Once the Product Owner knows the product inside and out, it's much easier to tackle the other main area of accountability - the Product Backlog management.
The Product Backlog is a list of everything that the Product Owner wishes to have done within the product. It is a set of their expectations for the product (and also for the Developers that build it). The Product Owner manages this list, ie. creates requirements, modifies them, deletes the unnecessary ones, and put them in the right order.
Let's consider an example. Our product is a website. What elements can the Product Backlog contain?

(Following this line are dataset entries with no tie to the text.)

Simulation summary

With TM, we obtain for rhombohedral SnGe₅C₂ in R3m (+0.75% (0001) biaxial strain) a DOS within ~0.2 eV of E_F of 0.088 states/eV per atom.
Calculations on tetragonal PtRu in P4/mmm (+2.25% shear deformation between [100] and [001]) with vdW-DF-cx yield a DOS within ~0.2 eV of E_F of 1.404 states/eV per atom, a ⟨v_F⟩ of 4.831 10⁵ m/s, an elastic strain energy of 4.847 meV atom⁻¹ and a shear stress τ of 4.767 GPa.
With TM, we obtain for tetragonal Pd₅Rh in P4/mmm a DOS within ~0.2 eV of E_F of 2.008 states/eV per atom.
With r2SCAN, we obtain for tetragonal Ga₂PN in P4/mmm (+2.4% (001) biaxial strain) a DOS within ~0.2 eV of E_F of 0.456 states/eV per atom, a ⟨v_F⟩ of 4.837 10⁵ m/s and an average in-plane stress (tensile positive) of 5.614 GPa.
Calculations on ZrCo2As2 in I4/mmm (on the lattice of ZrCo2P2) with PBEsol yield a DOS within ~0.2 eV of E_F of 0.486 states/eV per atom, a spin polarization near E_F of -6.52 % and a largest atomic spin magnetic moment of 0.477 μB.
Calculations on hexagonal MnCoGe in P63/mmc with r2SCAN yield a DOS within ~0.2 eV of E_F of 0.396 states/eV per atom, a spin polarization near E_F of -2.36 % and a largest atomic spin magnetic moment of 3.656 μB. As measured, MnCoGe (P63/mmc) has an ordered moment of 2.4 μB (hexagonal Ni2In-type, for Mn, NMR).
Calculations on hexagonal GaInPd₂Ti₂ in P-6m2 with r2SCAN yield a DOS within ~0.2 eV of E_F of 0.666 states/eV per atom, a polarization-averaged intraband plasma energy of 4.710 eV, an in-plane Drude plasma frequency of 2.999 eV, an ω_p ∥ c of 6.970 eV, an orientation-averaged ρλ product of 10.64 10⁻¹⁶ Ω m² and a ρλ perpendicular to the c-axis of 23.29 10⁻¹⁶ Ω m².
Calculations on tetragonal Ir₂Ti₂Eu in I4/mmm with PBEsol yield a DOS within ~0.2 eV of E_F of 1.431 states/eV per atom, a spin polarization near E_F of 43.36 %, a Voigt–Reuss–Hill shear modulus of 30.94 GPa, an aggregate Young's modulus Y (VRH) of 86.47 GPa, an elastic tensor component C11 of 163.8 GPa and an elastic tensor component C12 of 134.7 GPa.
With WC, we obtain for tetragonal Zn₂PS₄ in I-42m (lattice fixed to that of Cu₂PS₄) a DOS within ~0.2 eV of E_F of 0.371 states/eV per atom.
With LDA, we obtain for cubic Ag₅Ba in F-43m a DOS within ~0.2 eV of E_F of 0.599 states/eV per atom.
With r2SCAN+rVV10, we obtain for orthorhombic ZnPd₂Ca₂ in Immm a DOS within ~0.2 eV of E_F of 0.375 states/eV per atom.
With HSE06, we obtain for δ-tungsten monocarbide (+2.4% uniaxial deformation along [0001]) a DOS within ~0.2 eV of E_F of 0.075 states/eV per atom, an elastic strain energy of 17.72 meV atom⁻¹ and a σ (uniaxial, tension positive) of 22.82 GPa.
With LDA, we obtain for cubic AuPdCa₂ in Fm-3m a DOS within ~0.2 eV of E_F of 0.471 states/eV per atom and a ⟨v_F⟩ of 6.756 10⁵ m/s.
With HSE06, we obtain for Zr2Si2TeSe in P4mm (-2% biaxial strain in the (110) plane) a DOS within ~0.2 eV of E_F of 0.077 states/eV per atom, an elastic strain energy of 9.459 meV atom⁻¹ and an average in-plane stress (tensile positive) of -4.067 GPa.
Calculations on orthorhombic W₃Mo in Immm (-1% (010) biaxial strain) with HSEsol yield a DOS within ~0.2 eV of E_F of 0.347 states/eV per atom, a ⟨v_F⟩ of 8.876 10⁵ m/s, an elastic strain energy of 5.812 meV atom⁻¹ and an average in-plane stress (tensile positive) of -6.197 GPa.
With r2SCAN, we obtain for rhombohedral AlGeSi₆ in R3 a DOS within ~0.2 eV of E_F of 0.212 states/eV per atom.
With PBEsol, we obtain for hexagonal GaZnHf₄C₂ in P-6m2 a DOS within ~0.2 eV of E_F of 0.515 states/eV per atom, a Voigt–Reuss–Hill shear modulus of 82.28 GPa, an aggregate Young's modulus Y (VRH) of 206.5 GPa, an elastic tensor component C11 of 292.3 GPa, an elastic tensor component C12 of 86.19 GPa and an elastic tensor component C13 of 68.59 GPa.
Calculations on tetragonal RuW in P4₂/mmc with PBEsol yield a DOS within ~0.2 eV of E_F of 1.242 states/eV per atom.
With HSE06, we obtain for tetragonal ZnInHf in P4/nmm a DOS within ~0.2 eV of E_F of 0.392 states/eV per atom.
Calculations on tetragonal CuZrHf₄ in P4/mmm with vdW-DF2 yield a DOS within ~0.2 eV of E_F of 1.165 states/eV per atom.
With HSEsol, we obtain for Mg3Pt2ZnGa3 in P-62m a DOS within ~0.2 eV of E_F of 0.233 states/eV per atom.
Calculations on LaGeS in P4/nmm with r2SCAN+SOC yield a DOS within ~0.2 eV of E_F of 0.408 states/eV per atom.
Calculations on tetragonal titanium monoboride in I4₁/amd with HISS yield a DOS within ~0.2 eV of E_F of 0.302 states/eV per atom.
Calculations on 2H-niobium(IV) sulfide (+1% uniaxial deformation along [11-20]) with rVV10 yield a DOS within ~0.2 eV of E_F of 0.971 states/eV per atom, an elastic strain energy of 0.916 meV atom⁻¹ and a σ (uniaxial, tension positive) of 1.409 GPa.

It could be a new functionality on the website, e.g:
- adding a password recovery feature
- adding a user login system
- implementing 24/7 chat with a consultant
But also non-functional items, e.g:
- changing fonts and colours to match the new brand
- updating product photos
- refreshing the "about us" text
OK, that was easy. But what does the Product Backlog look like outside of the IT world? Let's consider an interesting case taken from the experience of one of our trainers. This time, the product was the safety of employees on an oil and gas production platform.
Yes, the product was the safety of the employees. It was also a value that the Product Owner was maximising. What was in his Product Backlog? Here are a few examples:
- purchasing new helmets (that included research, collecting bids, finalising purchases, and distributing helmets to employees)
- updating procedure #32863 to align with the latest WHO requirements
- removing large equipment from corridor 3C on platform 2 that was disrupting the traffic flow
And that was the wish list of this PO, which he bravely managed and put in order.